Question 13 Solution

State 1 (Both Open): Components $R, L, C$ in series. $$ Z_1 = \sqrt{R^2 + (X_L – X_C)^2} $$ State 2 (Switch A Closed): Inductor $L$ shorted. Components $R, C$ in series. $$ Z_2 = \sqrt{R^2 + X_C^2} $$ Given that brightness (current) is unchanged: $|Z_1| = |Z_2|$. $$ (X_L – X_C)^2 = X_C^2 \implies X_L – X_C = X_C \implies X_L = 2X_C $$

Switch B shorts the capacitor.

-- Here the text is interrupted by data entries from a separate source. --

First-principles data

formula & space group & case & method & remark & substitutional energy [eV] \\
\hline
HfPdCuIn & F-43m & Ni substituting for Pd, 1 in 8 & MACE-MPA-0 (machine-learned potential) & - & 0.60 \\
Hf2CoAl8 intermetallic & Cmmm & Sn_Al center (site 1 of 3), 1-in-24 replacement & MACE-MPA-0 (machine-learned potential) & - & 0.87 \\
magnesium aluminum selenide (Mg2Al2Se5) & P-3m1 & Sn_Al center, 1-in-8 replacement & DFT-LDA & doubtful: it includes the strain energy of another functional's geometry & 2.05 \\
La2NiCuGe2 & P-6m2 & Lu substituting for La, 1 in 8 & r²SCAN+SOC & - & 0.36 \\
thortveitite-type scandium digermanate & - & Be_Ge center, 1-in-6 replacement & HSE06 hybrid DFT & - & 3.18 \\
In3NP2 & Imm2 & S_P center, 1-in-10 replacement & r²SCAN+SOC & doubtful: it includes the strain energy of another functional's geometry & -0.48 \\
C2SiV4 & Cmcm & Ge_Si center, 1-in-6 replacement & MACE-MPA-0 (machine-learned potential) & - & 0.45 \\
Ti3Al2 intermetallic & R-3m & vanadium dopant on a Ti site (next to 6 Al and 8 Ti), 1-in-21 replacement & DFT (PBEsol) & - & 0.58 \\
β′-Mg9Si5 & - & Bi_Si center (site 3 of 3), 1-in-10 replacement & SevenNet-l3i5 (machine-learned potential) & - & -0.01 \\
Nb6NiAu intermetallic & Pm-3 & Co_Ni center, 1-in-4 replacement & PET-OMat-S (machine-learned potential) & - & 0.21 \\
Mg4IrPtSn2 intermetallic & P-6m2 & Ni_Ir center, 1-in-4 replacement & r²SCAN+rVV10 & doubtful & 1.05 \\
MgPb3S2Se2 & R3m & Bi_Pb center (next to 6 S), 1-in-12 replacement & HSE06 hybrid DFT & doubtful: it includes the strain energy of another functional's geometry & 1.36 \\
indium aluminum arsenide (In5Al2As7) & I-4m2 & Pb_In center (site 1 of 3), 1-in-10 replacement & PET-OMat-S (machine-learned potential) & - & 0.99 \\
BaCo2P4 & I4/mmm & Fe substituting for Co, 1 in 8 & MACE-MPA-0 (machine-learned potential) & - & -0.04 \\
SSe5Sn2Ta & P3m1 & Pb_Sn center (next to 6 Se), 1-in-8 replacement & r²SCAN+rVV10 & - & 1.12 \\
pyrite-type palladium dinitride & - & Ti_Pd center, 1-in-16 replacement & MACE-MPA-0 (machine-learned potential) & doubtful & -3.11 \\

Simulation summary

1. Hg2SiS4 [I-42m]: HSE06 formation energy -0.47 eV per atom
2. Sr2AsBr [R-3m, No. 166]: r2SCAN+rVV10 formation energy -1.85 eV per atom
3. LiLa3Se4 [Pm-3m]: r2SCAN+rVV10 formation energy -2.13 eV per atom
4. Th7Ni3 [P6_3mc, No. 186]: r2SCAN formation energy -0.26 eV per atom
5. BaCu2SiS4 [I222]: HSE06 formation energy -1.07 eV per atom
6. CrTi4N5 [I4/m, No. 87]: r2SCAN formation energy -1.70 eV per atom
7. ZrSnF6 [P2/c, No. 13]: PBE0 formation energy -3.32 eV per atom
8. pilsenite (Bi4Te3) [R-3m]: LDA formation energy -0.16 eV per atom
9. FeTaSe3 [P21/m]: r2SCAN+rVV10 formation energy -0.70 eV per atom
10. TaIr [Pmma, No. 51]: r2SCAN formation energy -0.64 eV per atom
11. Zn3SeS2 [Cc, No. 9]: r2SCAN+rVV10 formation energy -0.92 eV per atom
12. CaGeTe2 [R-3m, No. 166]: r2SCAN+rVV10 formation energy -0.90 eV per atom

PET-OMat-S (machine-learned potential) run on InGa2As2Sb [Imm2], (001) biaxial strain, ε∥ = +2%, ε⊥ = 0 finished: minimum optical phonon frequency ω_min at the Γ point (imaginary modes negative) = 52.13 cm⁻¹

formula, symmetry, case, functional, surface formation energy [J/m²]
AlB2-type ScB2, P6/mmm, (11-22) surface, r2SCAN, 2.72
(2-1-13)-oriented Pd3Pb3Bi4 surface, R-3, -, r2SCAN+rVV10, 0.68
(010)-oriented Mg8Ni15PtO24 surface, Cmm2, -, r2SCAN+U, 0.80
(10-1)-oriented Li3In3SiTe4Se4 surface, P2, -, r2SCAN+rVV10, 0.49
(110)-oriented FeCo2Al4 surface, I4/mmm, -, r2SCAN, 2.06
(101)-oriented CaIr2SiAs surface, P4/nmm, -, r2SCAN, 1.11
Ac3AlO6, Cmc21, (111) surface, r2SCAN, 1.07
(001)-oriented Rh2Pt6P3 surface, I41md, -, r2SCAN, 1.05
(111)-oriented Mg8MoCd7Sn16As32 surface, P-4, -, r2SCAN+rVV10, 0.72
(111)-oriented La5Al3Ge3O18 surface, P-1, -, r2SCAN, 1.44
Mn8Pt7Si, I4/mmm, (111) surface, r2SCAN, 1.54
(0001)-oriented MnCo3Al4 surface, R-3m, -, r2SCAN, 1.87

DFT results

compound  space group  method  result
intermetallic MgAu2Zn  P4/mmm  DFT (r2SCAN)  interband ε_2 averaged over 800–2500 nm 22
Sc4GeC2Bi  P-6m2  DFT (r2SCAN)  hyperbolic window width 0.24 eV; interband ε_2 averaged over 800–2500 nm 15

| Crystal | Symmetry | Case | Functional | Remark | Calculated minimum direct band gap [eV] |
|---|---|---|---|---|---|
| Al<sub>2</sub>Ga<sub>2</sub>BAs<sub>5</sub> | #160 | - | SCAN | - | 0.378 |
| PdNiTl<sub>2</sub>Cs<sub>2</sub>Se<sub>4</sub> | #25 | - | BLYP | - | 0.201 |
| ordered Ba<sub>2</sub>AuSb<sub>0.5</sub>P<sub>0.5</sub> | #10 | - | PBE0-1/3 | - | 1.642 |
| C<sub>14</sub>H<sub>14</sub>N<sub>4</sub>O<sub>4</sub> | #2 | (001) plane strained biaxially by +3% | DD-r2SCANH | - | 4.899 |
| BiBaPO<sub>6</sub> | #149 | - | DFT (LDA) | - | 1.292 |
| InAgMgTe<sub>3</sub> | #8 | - | M05-2X | - | 3.672 |
| SnPb<sub>5</sub>S<sub>5</sub>Te | #156 | - | DFT (LDA) | doubtful: the gap is so narrow that the bands may be crossed or inverted | 0.672 |
| TiSSe | #24 | - | optB88-vdW | - | 1.398 |
| Cu2HgSnTe4 | I-42m | -2.4% uniaxial strain along [001] | DFT-HSE06 | - | 0.390 |
| C<sub>10</sub>H<sub>6</sub>Tl<sub>2</sub>F<sub>4</sub>N<sub>4</sub> | #12 | - | DD-r2SCANH | - | 4.124 |
| Al7PSb6 | I-4m2 | - | DFT-PBEsol | - | 0.792 |
| Zn<sub>3</sub>Cd<sub>3</sub>SSe<sub>5</sub> | #156 | - | GW (G₀W₀@PBE) | - | 1.577 |
| ZrSb2O6F2 | P-3m1 | - | r2SCAN+D3(BJ) | doubtful | 2.817 |
| Mg<sub>2</sub>PdK<sub>2</sub>Cl<sub>8</sub> | #12 | - | r2SCANh | - | 3.108 |
| Sn<sub>2</sub>Si<sub>4</sub>C<sub>3</sub>Ge<sub>3</sub> | #25 | (010)-plane biaxial strain: +2%, cell clamped out of plane | DFT-HSE06 | - | 0.557 |
| PbCaBa | #62 | at 4 GPa | PBEsol+D3 | - | 0.203 |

Crystal; Space group; System; Method; Computed Kane energy parameter of the lowest vertical band-to-band transition [eV]
VCuCs2S4; #70; -; r2SCAN+rVV10; 0.02
HfCuNaSe3; #63; gap: HSE06, wavelength: 589, thickness: 500; r2SCAN; 0.39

Computed values

| Crystal | Symmetry | Case | observed | Functional | Remark | Result |
|---|---|---|---|---|---|---|
| rutile zinc(II) fluoride | - | +2.4% (001) biaxial strain | - | DFT-PBE | doubtful | hole eff. mass (directional harmonic avg.) 1.732 mₑ |
| ordered ZnSe0.5Te0.5 | P3m1, no. 156 | - | - | DFT-PBE | - | volume per atom 26.6 Å3/atom |
| HfCoPtSi2 | I-4m2, no. 119 | - | - | DFT-PBEsol | - | calculated density 11.38 g/cm3; average nearest-neighbor distance 2.416 Å; unit-cell edge length a 3.777 Å; c-axis length 9.994 Å; mean distance between the platinum site and the 8 closest atoms 2.502 Å |
| rock-salt potassium bromide | - | at 2 gigapascals | KBr (Fm-3m) at ambient pressure: band gap 7.3 eV (300 K) | B3LYP | - | theoretical band gap Eg 6.20 eV |
| BeHg3S3Te | Pmm2, no. 25 | - | - | DFT-PBEsol | - | calculated density 8.476 g/cm3; average nearest-neighbor distance 2.563 Å; unit-cell edge length a 3.616 Å; unit-cell parameter b 5.615 Å; c-axis length 8.052 Å; mean distance between the beryllium site and the 6 closest atoms 2.588 Å |
| Mg5Hg2O7 | R-3m, no. 166 | - | - | MACE-MPA-0 (machine-learned potential) | - | volume per atom 11.1 Å3/atom |
| GeAsSe | - | sheet | - | DFT-PBEsol | - | unit-cell edge length a 5.034 Å; unit-cell parameter b 10.18 Å; average nearest-neighbor distance 2.398 Å; height difference Δz between the highest and lowest atoms 3.406 Å; d_min(Se–first shell) 2.365 Å; longest Se–neighbour distance in the first coordination sphere 2.385 Å |
| ZrTa4C5 | R-3m, no. 166 | (0001)-plane biaxial strain: +3%, cell clamped out of plane | - | DFT-PBEsol | - | average nearest-neighbor distance 2.274 Å; d_min(C–first shell) 2.260 Å; longest C–neighbour distance in the first coordination sphere 2.348 Å |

Components $R, L$ in series. $$ Z_3 = \sqrt{R^2 + X_L^2} $$ Substitute $X_L = 2X_C$: $$ Z_3 = \sqrt{R^2 + (2X_C)^2} = \sqrt{R^2 + 4X_C^2} $$

Compare $Z_3$ with $Z_2$: $$ Z_2 = \sqrt{R^2 + X_C^2} $$ $$ Z_3 = \sqrt{R^2 + 4X_C^2} $$ Clearly, $Z_3 > Z_2$.
Since impedance increases, current decreases. Therefore, the brightness of the lamp decreases.